I believe fossil fuels have their place, but will need to be replaced sooner, rather than later.
Right now, the highest density energy option for transportation and general bulk power delivery is fossil or nuclear (in the case of grid-based energy delivery.) Using renewables is going to require a massive change in how the energy infrastructure is designed, including automobiles. The grid is perfectly capable of handing charge dumps right now, but as the balance shifts more towards EVs and renewables, something has to give. It's going to be your car.
You don't easily replace a 1.6GW coal plant.
That should be clarified a bit. The highest density, easily obtained would be a better wording.
That's going to be the interesting point.
To expand on my previous point, electric vehicles (right now) are a small fraction of the general automotive population. The power delivery grid is capable of handing the large amounts of current required to charge one of these devices.

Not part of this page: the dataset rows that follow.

With r²SCAN, we obtain for a Ga atom (bonded to 4 O; 3.09 Å from the defect) at an O vacancy holding one H (charge +1; as H on metal; the missing O was bonded to 3 In and 1 Zn; nearest metals Zn at 2.0 Å, In at 2.0 Å, In at 2.7 Å, In at 3.1 Å and Ga at 3.3 Å) in InGaZnO4 quenched into the amorphous state at 3 K ps⁻¹ (remark: such values missed their lab check; a learned potential made the glass) a NQCC C_Q for Ga-71 of 7.4 MHz and an asymmetry parameter of the nuclear quadrupole interaction of 0.88.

DFT results

ordered ZnTe0.5Se0.5 in P3m1, F atom occupying a Se lattice site, in the growth regime where the defect forms most readily by r2SCAN+rVV10 with HSE06 band edges => formation energy with Fermi level in mid gap 1.41 eV
CdMg2Se3 in Cc, vacant Cd site, in the growth regime where the defect forms most readily by r2SCAN+rVV10 with HSE06 band edges => formation energy with Fermi level at valence band top (charge +3) 1.53 eV, formation energy with Fermi level at valence band top (charge +2) 1.24 eV, formation energy with Fermi level at valence band top (charge 0) 3.00 eV, formation energy with Fermi level at valence band top (charge -1) 3.35 eV, formation energy with Fermi level at valence band top (charge -2) 5.16 eV
ScCrF6 in Fm-3m, (110) surface, ending in half a plane of F over ScCrF2 by r2SCAN+U => surface energy 1.0 J/m²
m-HfO2, complex formed by an Y atom occupying a Hf lattice site and an Y atom occupying a Hf lattice site by HSE06 => net spin moment (charge 0) 0 μB, net spin moment (charge -1) 1 μB, net spin moment (charge -2) 0 μB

First-principles data

formula & space group & method & volume [Å³/atom] & observed \\
\hline
GaPaTe & I4/mmm & PBEsol & 24 & - \\
Li3P2PdSr4 & R3m & r2SCAN & 27 & - \\
1T-Nb2CS2 & P-3m1 & r2SCAN+D4 & 16 & volume = 15.82 Å³/atom (diffraction) \\
B2 CsF & - & r2SCAN & 24 & CsF (Fm-3m): volume = 27.11 Å³/atom (diffraction) \\
B2Os2Sr & Fddd & PBEsol & 15 & - \\
CCuLa & C2/m & r2SCAN & 19 & - \\
Na3Dy5Cl18 & P3 & r2SCAN & 23 & - \\
scheelite-type F4LiSc & - & r2SCAN & 10 & - \\
Ru2ThY & Pm-3m & r2SCAN+rVV10 & 21 & - \\
GaNaO2 & R-3m & r2SCAN & 10 & GaNaO2 (Pna21): volume = 13.12 Å³/atom (diffraction) \\
RhTeI & P3m1 & r2SCAN+rVV10 & 27 & - \\
Ag5CdEu & I-4m2 & r2SCAN & 20 & - \\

compound, method, volume added by the dopant [Å³], energy left once the dopant is taken out [eV], "volume change left once the dopant is taken out, in size [Å³]"
"substitutional Se on Si site 2 of plane 3, with 4 Si nearest neighbors, in sample 4 of an amorphous Ni₀.₅₀Si₀.₅₀ contact to Si", r²SCAN, 5.22, 0.00069, 0.32
"Sb_Si at the a-Ti₀.₅₀Si₀.₅₀/Si contact (sample 1, plane 1, site 4, neighbours: 4 Ti, 3 Si)", r²SCAN, 10.3, 0.00072, 0.0072
"B_Si at the a-Ti₀.₅₀Si₀.₅₀/Si contact (sample 5, plane 2, site 1, neighbours: 1 Ti, 4 Si)", r²SCAN, -11.1, 0.0011, 0.47
"aluminum dopant replacing germanium at site 4 of atomic plane 3 (coordinated by 3 Ge and 1 Si) at the interface between Si₀.₅Ge₀.₅ and amorphous Ti₀.₆₂(Si,Ge)0.38, sample 2", r²SCAN, -1.35, 0.0013, 0.24
"substitutional Al on Si site 4 of plane 2, with 4 Si nearest neighbors, in sample 2 of an amorphous Pt₀.₅₀Si₀.₅₀ contact to Si", r²SCAN, -2.77, -0.042, 1.4
"substitutional Sn on Si site 1 of plane 1, with 4 Si nearest neighbors, in sample 1 of an amorphous Pt₀.₅₀Si₀.₅₀ contact to Si", r²SCAN, 7.31, 0.0010, 0.049
"In for Si in the film (site 10, with 5 Ti and 3 Si as neighbours) at a contact of amorphous Ti0.50Si0.50 on Si, wide sample 6", r²SCAN, 4.77, 0.0011, 0.031
"In_Si at the a-Co₀.₅₀Si₀.₅₀/Si contact (sample 1, plane 2, site 4, neighbours: 2 Co, 3 Si)", r²SCAN, 10.6, 0.00024, 0.16
"substitutional S at the Ge site with 4 Ti and 2 Si neighbours (site 3) in the amorphous layer of the a-Ti₀.₃₃(Si,Ge)0.67/Si₀.₅Ge₀.₅ contact (sample 3)", r²SCAN, -1.37, 0.00068, 0.14
"P in a void of the film (site 3, with 3 Ti, 1 Ge and 3 Si as neighbours) at a contact of amorphous Ti0.50(Si,Ge)0.50 on Si0.5Ge0.5, sample 10", r²SCAN, 10.7, -0.0012, 0.45
"S for Si in the film (site 1, with 2 Ti and 4 Si as neighbours) at a contact of amorphous Ti0.50Si0.50 on Si, wide sample 4", r²SCAN, 4.56, -0.020, 2.0
"As for Si in the film (site 22, with 5 Ti and 2 Si as neighbours) at a contact of amorphous Ti0.50Si0.50 on Si, wide sample 6", r²SCAN, 1.39, 0.00041, 0.099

The world is currently taking large bulk power generation facilities offline in favor of much smaller renewable sources. As those large sources go offline and more electric cars come online, we either put wind turbines and solar panels literally everywhere (remembering that the sun doesn't shine and the wind doesn't blow all the time) or you get a specific amount of charge for your car, and when it's gone it's gone.
How it's going to play out is a story that's not told yet, but I think of it like a playground see-saw. More cars and less energy generation means one side is unbalanced.